Problem: Transcribe the entire listing, keeping each word as it is.

Recorded data:
◆ ◆ ◆ ◆ ◆

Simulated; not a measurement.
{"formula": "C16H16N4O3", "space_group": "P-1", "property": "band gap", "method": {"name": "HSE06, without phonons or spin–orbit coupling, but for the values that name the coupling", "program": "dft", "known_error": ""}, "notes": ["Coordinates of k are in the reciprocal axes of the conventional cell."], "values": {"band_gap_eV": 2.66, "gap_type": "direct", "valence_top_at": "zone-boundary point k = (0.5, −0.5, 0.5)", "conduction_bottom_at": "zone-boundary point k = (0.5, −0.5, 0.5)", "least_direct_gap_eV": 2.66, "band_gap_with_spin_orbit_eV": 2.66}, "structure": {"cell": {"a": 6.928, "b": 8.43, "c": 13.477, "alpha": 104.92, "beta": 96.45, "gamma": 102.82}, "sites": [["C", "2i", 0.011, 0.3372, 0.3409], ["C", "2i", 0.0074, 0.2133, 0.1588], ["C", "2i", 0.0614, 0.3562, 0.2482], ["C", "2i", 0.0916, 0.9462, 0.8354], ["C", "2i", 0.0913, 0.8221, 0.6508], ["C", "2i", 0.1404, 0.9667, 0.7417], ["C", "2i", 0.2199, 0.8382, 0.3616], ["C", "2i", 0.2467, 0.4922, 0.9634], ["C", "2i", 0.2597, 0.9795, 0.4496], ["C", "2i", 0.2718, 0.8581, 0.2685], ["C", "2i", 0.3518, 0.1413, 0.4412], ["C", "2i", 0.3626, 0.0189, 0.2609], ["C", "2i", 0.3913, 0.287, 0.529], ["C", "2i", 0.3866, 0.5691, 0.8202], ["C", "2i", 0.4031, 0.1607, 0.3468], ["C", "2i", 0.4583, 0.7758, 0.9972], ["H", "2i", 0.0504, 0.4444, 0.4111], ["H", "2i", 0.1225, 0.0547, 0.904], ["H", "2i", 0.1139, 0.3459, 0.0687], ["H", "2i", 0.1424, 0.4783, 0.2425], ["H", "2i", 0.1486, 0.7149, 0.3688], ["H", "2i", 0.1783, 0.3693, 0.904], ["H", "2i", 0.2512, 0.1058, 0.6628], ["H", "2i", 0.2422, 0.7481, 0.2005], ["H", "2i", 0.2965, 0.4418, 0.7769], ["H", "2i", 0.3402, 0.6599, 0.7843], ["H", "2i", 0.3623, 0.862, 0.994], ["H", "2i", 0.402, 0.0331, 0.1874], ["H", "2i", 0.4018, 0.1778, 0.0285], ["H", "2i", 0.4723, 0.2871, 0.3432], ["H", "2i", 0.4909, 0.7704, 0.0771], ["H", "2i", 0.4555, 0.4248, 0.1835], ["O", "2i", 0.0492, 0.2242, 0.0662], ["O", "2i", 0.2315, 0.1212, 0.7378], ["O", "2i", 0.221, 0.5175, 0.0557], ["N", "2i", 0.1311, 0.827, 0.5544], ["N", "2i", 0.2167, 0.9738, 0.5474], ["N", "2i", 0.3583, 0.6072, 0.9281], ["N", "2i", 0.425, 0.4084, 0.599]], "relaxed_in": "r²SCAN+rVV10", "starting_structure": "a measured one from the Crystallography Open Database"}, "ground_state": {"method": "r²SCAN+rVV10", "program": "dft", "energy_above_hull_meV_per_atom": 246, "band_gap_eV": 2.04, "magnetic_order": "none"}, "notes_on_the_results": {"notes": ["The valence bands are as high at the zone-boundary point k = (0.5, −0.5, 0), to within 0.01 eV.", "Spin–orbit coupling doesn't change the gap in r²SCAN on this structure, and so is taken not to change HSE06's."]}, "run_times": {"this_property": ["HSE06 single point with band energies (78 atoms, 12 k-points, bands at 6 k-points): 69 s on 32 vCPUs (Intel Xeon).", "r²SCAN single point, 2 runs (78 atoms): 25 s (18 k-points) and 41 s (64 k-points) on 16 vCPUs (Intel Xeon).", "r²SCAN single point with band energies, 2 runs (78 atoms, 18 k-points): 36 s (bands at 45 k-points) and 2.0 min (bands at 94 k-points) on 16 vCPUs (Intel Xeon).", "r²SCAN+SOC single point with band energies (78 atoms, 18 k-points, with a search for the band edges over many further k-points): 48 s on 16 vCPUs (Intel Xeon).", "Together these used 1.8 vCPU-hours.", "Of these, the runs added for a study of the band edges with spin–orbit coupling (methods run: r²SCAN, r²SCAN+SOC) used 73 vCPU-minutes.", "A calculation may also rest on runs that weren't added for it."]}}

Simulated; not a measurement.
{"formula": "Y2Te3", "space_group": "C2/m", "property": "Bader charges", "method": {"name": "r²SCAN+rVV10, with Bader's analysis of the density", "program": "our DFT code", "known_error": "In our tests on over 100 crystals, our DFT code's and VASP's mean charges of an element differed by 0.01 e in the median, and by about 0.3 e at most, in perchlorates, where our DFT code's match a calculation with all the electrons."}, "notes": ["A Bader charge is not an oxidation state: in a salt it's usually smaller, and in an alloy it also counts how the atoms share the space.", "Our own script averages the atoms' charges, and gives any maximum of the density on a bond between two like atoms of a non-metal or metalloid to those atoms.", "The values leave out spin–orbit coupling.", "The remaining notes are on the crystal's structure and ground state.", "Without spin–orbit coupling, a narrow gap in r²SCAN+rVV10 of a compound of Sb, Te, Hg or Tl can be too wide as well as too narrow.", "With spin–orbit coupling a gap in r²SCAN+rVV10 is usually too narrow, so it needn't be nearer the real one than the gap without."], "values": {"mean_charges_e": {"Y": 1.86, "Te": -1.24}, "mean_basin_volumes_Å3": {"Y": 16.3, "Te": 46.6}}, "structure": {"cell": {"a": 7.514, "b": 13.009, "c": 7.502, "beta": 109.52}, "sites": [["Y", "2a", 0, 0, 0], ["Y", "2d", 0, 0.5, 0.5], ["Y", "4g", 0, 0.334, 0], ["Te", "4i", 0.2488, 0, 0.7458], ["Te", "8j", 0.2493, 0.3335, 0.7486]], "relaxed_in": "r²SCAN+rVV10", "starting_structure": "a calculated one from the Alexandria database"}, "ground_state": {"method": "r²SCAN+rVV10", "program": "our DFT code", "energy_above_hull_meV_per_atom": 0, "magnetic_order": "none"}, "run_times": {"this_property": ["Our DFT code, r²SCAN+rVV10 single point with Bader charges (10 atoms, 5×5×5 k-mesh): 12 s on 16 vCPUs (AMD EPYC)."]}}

◆ ◆ ◆ ◆ ◆

Result of the exercise:
Simulated; not a measurement.
{"formula": "C16H16N4O3", "space_group": "P-1", "property": "band gap", "method": {"name": "HSE06, without phonons or spin–orbit coupling, but for the values that name the coupling", "program": "dft", "known_error": ""}, "notes": ["Coordinates of k are in the reciprocal axes of the conventional cell."], "values": {"band_gap_eV": 2.66, "gap_type": "direct", "valence_top_at": "zone-boundary point k = (0.5, −0.5, 0.5)", "conduction_bottom_at": "zone-boundary point k = (0.5, −0.5, 0.5)", "least_direct_gap_eV": 2.66, "band_gap_with_spin_orbit_eV": 2.66}, "structure": {"cell": {"a": 6.928, "b": 8.43, "c": 13.477, "alpha": 104.92, "beta": 96.45, "gamma": 102.82}, "sites": [["C", "2i", 0.011, 0.3372, 0.3409], ["C", "2i", 0.0074, 0.2133, 0.1588], ["C", "2i", 0.0614, 0.3562, 0.2482], ["C", "2i", 0.0916, 0.9462, 0.8354], ["C", "2i", 0.0913, 0.8221, 0.6508], ["C", "2i", 0.1404, 0.9667, 0.7417], ["C", "2i", 0.2199, 0.8382, 0.3616], ["C", "2i", 0.2467, 0.4922, 0.9634], ["C", "2i", 0.2597, 0.9795, 0.4496], ["C", "2i", 0.2718, 0.8581, 0.2685], ["C", "2i", 0.3518, 0.1413, 0.4412], ["C", "2i", 0.3626, 0.0189, 0.2609], ["C", "2i", 0.3913, 0.287, 0.529], ["C", "2i", 0.3866, 0.5691, 0.8202], ["C", "2i", 0.4031, 0.1607, 0.3468], ["C", "2i", 0.4583, 0.7758, 0.9972], ["H", "2i", 0.0504, 0.4444, 0.4111], ["H", "2i", 0.1225, 0.0547, 0.904], ["H", "2i", 0.1139, 0.3459, 0.0687], ["H", "2i", 0.1424, 0.4783, 0.2425], ["H", "2i", 0.1486, 0.7149, 0.3688], ["H", "2i", 0.1783, 0.3693, 0.904], ["H", "2i", 0.2512, 0.1058, 0.6628], ["H", "2i", 0.2422, 0.7481, 0.2005], ["H", "2i", 0.2965, 0.4418, 0.7769], ["H", "2i", 0.3402, 0.6599, 0.7843], ["H", "2i", 0.3623, 0.862, 0.994], ["H", "2i", 0.402, 0.0331, 0.1874], ["H", "2i", 0.4018, 0.1778, 0.0285], ["H", "2i", 0.4723, 0.2871, 0.3432], ["H", "2i", 0.4909, 0.7704, 0.0771], ["H", "2i", 0.4555, 0.4248, 0.1835], ["O", "2i", 0.0492, 0.2242, 0.0662], ["O", "2i", 0.2315, 0.1212, 0.7378], ["O", "2i", 0.221, 0.5175, 0.0557], ["N", "2i", 0.1311, 0.827, 0.5544], ["N", "2i", 0.2167, 0.9738, 0.5474], ["N", "2i", 0.3583, 0.6072, 0.9281], ["N", "2i", 0.425, 0.4084, 0.599]], "relaxed_in": "r²SCAN+rVV10", "starting_structure": "a measured one from the Crystallography Open Database"}, "ground_state": {"method": "r²SCAN+rVV10", "program": "dft", "energy_above_hull_meV_per_atom": 246, "band_gap_eV": 2.04, "magnetic_order": "none"}, "notes_on_the_results": {"notes": ["The valence bands are as high at the zone-boundary point k = (0.5, −0.5, 0), to within 0.01 eV.", "Spin–orbit coupling doesn't change the gap in r²SCAN on this structure, and so is taken not to change HSE06's."]}, "run_times": {"this_property": ["HSE06 single point with band energies (78 atoms, 12 k-points, bands at 6 k-points): 69 s on 32 vCPUs (Intel Xeon).", "r²SCAN single point, 2 runs (78 atoms): 25 s (18 k-points) and 41 s (64 k-points) on 16 vCPUs (Intel Xeon).", "r²SCAN single point with band energies, 2 runs (78 atoms, 18 k-points): 36 s (bands at 45 k-points) and 2.0 min (bands at 94 k-points) on 16 vCPUs (Intel Xeon).", "r²SCAN+SOC single point with band energies (78 atoms, 18 k-points, with a search for the band edges over many further k-points): 48 s on 16 vCPUs (Intel Xeon).", "Together these used 1.8 vCPU-hours.", "Of these, the runs added for a study of the band edges with spin–orbit coupling (methods run: r²SCAN, r²SCAN+SOC) used 73 vCPU-minutes.", "A calculation may also rest on runs that weren't added for it."]}}

Simulated; not a measurement.
{"formula": "Y2Te3", "space_group": "C2/m", "property": "Bader charges", "method": {"name": "r²SCAN+rVV10, with Bader's analysis of the density", "program": "our DFT code", "known_error": "In our tests on over 100 crystals, our DFT code's and VASP's mean charges of an element differed by 0.01 e in the median, and by about 0.3 e at most, in perchlorates, where our DFT code's match a calculation with all the electrons."}, "notes": ["A Bader charge is not an oxidation state: in a salt it's usually smaller, and in an alloy it also counts how the atoms share the space.", "Our own script averages the atoms' charges, and gives any maximum of the density on a bond between two like atoms of a non-metal or metalloid to those atoms.", "The values leave out spin–orbit coupling.", "The remaining notes are on the crystal's structure and ground state.", "Without spin–orbit coupling, a narrow gap in r²SCAN+rVV10 of a compound of Sb, Te, Hg or Tl can be too wide as well as too narrow.", "With spin–orbit coupling a gap in r²SCAN+rVV10 is usually too narrow, so it needn't be nearer the real one than the gap without."], "values": {"mean_charges_e": {"Y": 1.86, "Te": -1.24}, "mean_basin_volumes_Å3": {"Y": 16.3, "Te": 46.6}}, "structure": {"cell": {"a": 7.514, "b": 13.009, "c": 7.502, "beta": 109.52}, "sites": [["Y", "2a", 0, 0, 0], ["Y", "2d", 0, 0.5, 0.5], ["Y", "4g", 0, 0.334, 0], ["Te", "4i", 0.2488, 0, 0.7458], ["Te", "8j", 0.2493, 0.3335, 0.7486]], "relaxed_in": "r²SCAN+rVV10", "starting_structure": "a calculated one from the Alexandria database"}, "ground_state": {"method": "r²SCAN+rVV10", "program": "our DFT code", "energy_above_hull_meV_per_atom": 0, "magnetic_order": "none"}, "run_times": {"this_property": ["Our DFT code, r²SCAN+rVV10 single point with Bader charges (10 atoms, 5×5×5 k-mesh): 12 s on 16 vCPUs (AMD EPYC)."]}}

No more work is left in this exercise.